# Contour integral, taylor and residue theory question

1. Aug 17, 2009

### Ian_Brooks

1. The problem statement, all variables and given/known data

http://img243.imageshack.us/img243/4339/69855059.jpg [Broken]
I can't seem to get far. It makes use of the Exponentional Taylor Series:

2. Relevant equations

http://img31.imageshack.us/img31/6163/37267605.jpg [Broken]

3. The attempt at a solution
taylor series expansions for cos and 1/z i assume - and stick it into the residual theorem, but i need to get it into the laurent series form first so that i can find out b1. I think it's like pole order 4 or 5 so it's going to be a pain

Last edited by a moderator: May 4, 2017
2. Aug 18, 2009

### Ian_Brooks

my attempt at a solution
is this on the right track?
http://img219.imageshack.us/img219/2425/image123t.jpg [Broken]

Last edited by a moderator: May 4, 2017
3. Aug 18, 2009

### Cyosis

It has been a while but it does look correct to me. You can do it a little bit easier though if you know the series expansion of the cosine.

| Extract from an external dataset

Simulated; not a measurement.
{"formula": "BaIn2Te4", "space_group": "P4/nbm", "property": "lattice thermal conductivity", "of": {"temperature_K": 300}, "method": {"name": "the phonons' Boltzmann equation with three-phonon, four-phonon and isotope scattering, and wave-like tunnelling between branches, on forces from r²SCAN+rVV10", "program": "The DFT code, phono3py 4.13 and FourPhonon 1.3, with our own scripts for the force constants", "known_error": "In our test of r²SCAN near 300 K on 44 crystals that are bonded in three dimensions, it lay typically 13% above single crystals' measured values and 50% above polycrystals', and one in ten was off by a factor of 2."}, "notes": ["The crystal is taken as perfectly ordered, and any mixing of its elements on one kind of site, as in a solid solution, would usually lower the conductivity, and greatly if their masses differ widely.", "The conductivity is a mean over directions, for the perfect lattice as it is at 0 K, whether or not that survives to this temperature.", "The force constants were fitted to the forces in 72 randomly displaced supercells, with Born charges found by perturbation theory with r²SCAN.", "The strongest bonds set the cubic forces' share, which says little of a loosely held atom.", "The carriers' medians are weighted by the heat that each mode carries, and that of the free path needn't be the product of the other two. These medians follow whichever modes still carry the heat, so more scattering can raise them.", "Branches are counted from the lowest at each wavevector.", "The phonons' mesh has 729 wavevectors, and a listed mode's share of the heat is that of all its equivalent wavevectors together. The modes nearest Γ also stand for the longer waves that the mesh misses, so their shares, and those of the lowest frequencies, depend on the mesh.", "Tunnelling between branches is in the conductivity, and is left out of the shares of the heat and of the medians.", "An element's sites are numbered in the order in which the structure lists them.", "Wavevectors q are in the reciprocal axes of the conventional cell.", "The values leave out spin–orbit coupling.", "The remaining notes are on the crystal's structure and ground state.", "The gap in r²SCAN+rVV10 is typically 20 to 30% too narrow, by our tests.", "With spin–orbit coupling a gap in r²SCAN+rVV10 is usually too narrow, so it needn't be nearer the real one than the gap without."], "structure": {"origin_choice": 2, "cell": {"a": 8.568, "c": 7.141}, "sites": [["Ba", "2a", 0.25, 0.25, 0], ["In", "2c", 0.75, 0.25, 0], ["In", "2d", 0.75, 0.25, 0.5], ["Te", "8m", 0.0703, 0.9297, 0.25]], "relaxed_in": "r²SCAN+rVV10", "starting_structure": "a guess, made by putting other elements into another crystal's structure, and relaxing or resizing it with learned potentials"}, "values": {"conductivity_W_per_m_K": 1.6, "conductivity_by_axis_W_per_m_K": {"a": 1.3, "b": 1.3, "c": 2.2}, "isotopically_pure_conductivity_W_per_m_K": 1.6, "conductivity_in_100_nm_grains_W_per_m_K": 1.1, "conductivity_by_axis_within_one_100_nm_grain_W_per_m_K": {"a": 0.88, "b": 0.88, "c": 1.5}, "frequency_below_which_heat_is_carried_in_100_nm_grains_cm-1": {"50%": 33, "90%": 117}, "percent_of_heat_by_the_lowest_three_branches_in_100_nm_grains": 53, "lattice_thermal_diffusivity_mm2_per_s": 1.5, "isochoric_heat_capacity_MJ_per_m3_K": 1.08, "heat_carriers": {"median_free_path_nm": 36, "median_speed_km_per_s": 1.4, "median_lifetime_ps": 23, "percent_of_heat_capacity_that_carries_half_the_heat": 1.3}, "frequency_below_which_heat_is_carried_cm-1": {"50%": 26, "90%": 80}, "percent_of_heat_by_frequency_cm-1": {"0 to 20": 35, "20 to 40": 37, "40 to 60": 12, "60 to 80": 6, "80 to 100": 3, "100 to 120": 0, "120 to 140": 0, "140 to 160": 3, "over 160": 4}, "percent_of_heat_by_branch": {"1": 19, "2": 24, "3": 23, "4": 6, "5": 3, "6": 1, "7 to 42": 25}, "modes_that_carry_the_most_heat": [{"branch": 3, "at": "q = (1/9, 0, 1/9)", "equivalent_wavevectors": 8, "frequency_cm-1": 19, "speed_km_per_s": 2.9, "lifetime_ps": 50, "percent_of_heat": 3.8}, {"branch": 3, "at": "q = (0, 0, 1/9)", "equivalent_wavevectors": 2, "frequency_cm-1": 17, "speed_km_per_s": 3.2, "lifetime_ps": 100, "percent_of_heat": 3.3}, {"branch": 3, "at": "q = (1/9, 0, 0)", "equivalent_wavevectors": 4, "frequency_cm-1": 11, "speed_km_per_s": 2.6, "lifetime_ps": 100, "percent_of_heat": 3.3}, {"branch": 2, "at": "q = (1/9, 0, 1/9)", "equivalent_wavevectors": 8, "frequency_cm-1": 11, "speed_km_per_s": 1.7, "lifetime_ps": 100, "percent_of_heat": 2.7}, {"branch": 2, "at": "q = (1/9, 1/9, 1/9)", "equivalent_wavevectors": 8, "frequency_cm-1": 14, "speed_km_per_s": 1.6, "lifetime_ps": 96, "percent_of_heat": 2.1}, {"branch": 1, "at": "q = (1/9, 0, 0)", "equivalent_wavevectors": 4, "frequency_cm-1": 7, "speed_km_per_s": 1.5, "lifetime_ps": 190, "percent_of_heat": 2.0}, {"branch": 3, "at": "q = (1/9, 1/9, 1/9)", "equivalent_wavevectors": 8, "frequency_cm-1": 22, "speed_km_per_s": 2.6, "lifetime_ps": 35, "percent_of_heat": 2.0}, {"branch": 2, "at": "q = (2/9, 1/9, 1/9)", "equivalent_wavevectors": 16, "frequency_cm-1": 18, "speed_km_per_s": 1.5, "lifetime_ps": 49, "percent_of_heat": 1.5}], "heat_capacity_weighted_anharmonic_linewidth_percent_of_frequency": 1.7, "cubic_forces_at_classical_thermal_displacements_percent_of_harmonic": 21, "four_phonon_percent_of_heat_carrying_phonons_scattering": 9, "tunnelling_percent_of_conductivity": 5}, "ground_state": {"method": "r²SCAN+rVV10", "program": "dft", "energy_above_hull_meV_per_atom": 0, "magnetic_order": "none"}, "notes_on_the_results": {"notes": ["The conductivity would be 10% higher without four-phonon scattering, and 1% lower in the relaxation-time approximation.", "Our own correction for the longest sound waves, which phono3py's mesh samples poorly, gives 10% of the conductivity.", "The grains' walls are taken to scatter every phonon. The conductivity in grains includes 0.07 W/(m K) of tunnelling, which was calculated again with the walls' scattering added to the modes' widths. The values by axis within one grain include tunnelling.", "Tunnelling isn't calculated again for the mean values without four-phonon scattering and with one isotope of each element, but is held at 0.07 W/(m K).", "By the fitted force constants, the lowest optical mode at Γ is 31 cm⁻¹, with 58% of its kinetic energy on Ba and 42% on Te; and the lowest mode of the waves that double the cell, at A, is 26 cm⁻¹, with 48% of its kinetic energy on Te, 31% on Ba and 21% on In (19% on In2). Under 40 cm⁻¹ the fit can be off by tens of cm⁻¹, and can hide a weak instability. A mode can be low because its atoms are heavy, so these shares needn't show which atom is held most loosely.", "A separate calculation of its harmonic spectrum, by frozen waves, found no imaginary mode at its own wavevectors."]}, "run_times": {"this_property": ["Drawing of randomly displaced supercells: 1 s on 4 vCPUs (AMD EPYC).", "r²SCAN+rVV10 single point, 76 runs: from 8 s (42 atoms, 4 k-points) to 58 s (70 atoms, 4 k-points) on 16 vCPUs, summing to 24 min.", "r²SCAN DFPT permittivity and Born charges with their ground state (14 atoms, 54 k-points, further k-points of its own for the field's response): 55 s on 16 vCPUs (AMD EPYC).", "phono3py and FourPhonon, phonon Boltzmann transport with three-phonon scattering and randomly sampled four-phonon processes, after a fit of force constants to given forces (14 atoms, 729 three-phonon q-points): 4.2 min on 16 vCPUs (AMD EPYC).", "Together these used 7.9 vCPU-hours."]}}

$$z^5 \cos(\frac{1}{z})=z^5 \sum_{k=0}^{\infty} (-1)^k \frac{\left(\frac{1}{z}\right)^{2k}}{(2k)!}=...+\frac{-1}{6!z}+...$$

Last edited: Aug 18, 2009
4. Aug 18, 2009

### HallsofIvy

Why is the Taylor's series for ez a "relevant" equation? Use the Taylor's series for cos(z), replace z by 1/z so that you get a power series in negative powers of z (a "Laurent series") and then multiply by $z^5$ so you have a power series with highest power z5 and decreasing. It should be easy to see that, integrating term by term, every term gives 0 except the z-1 term.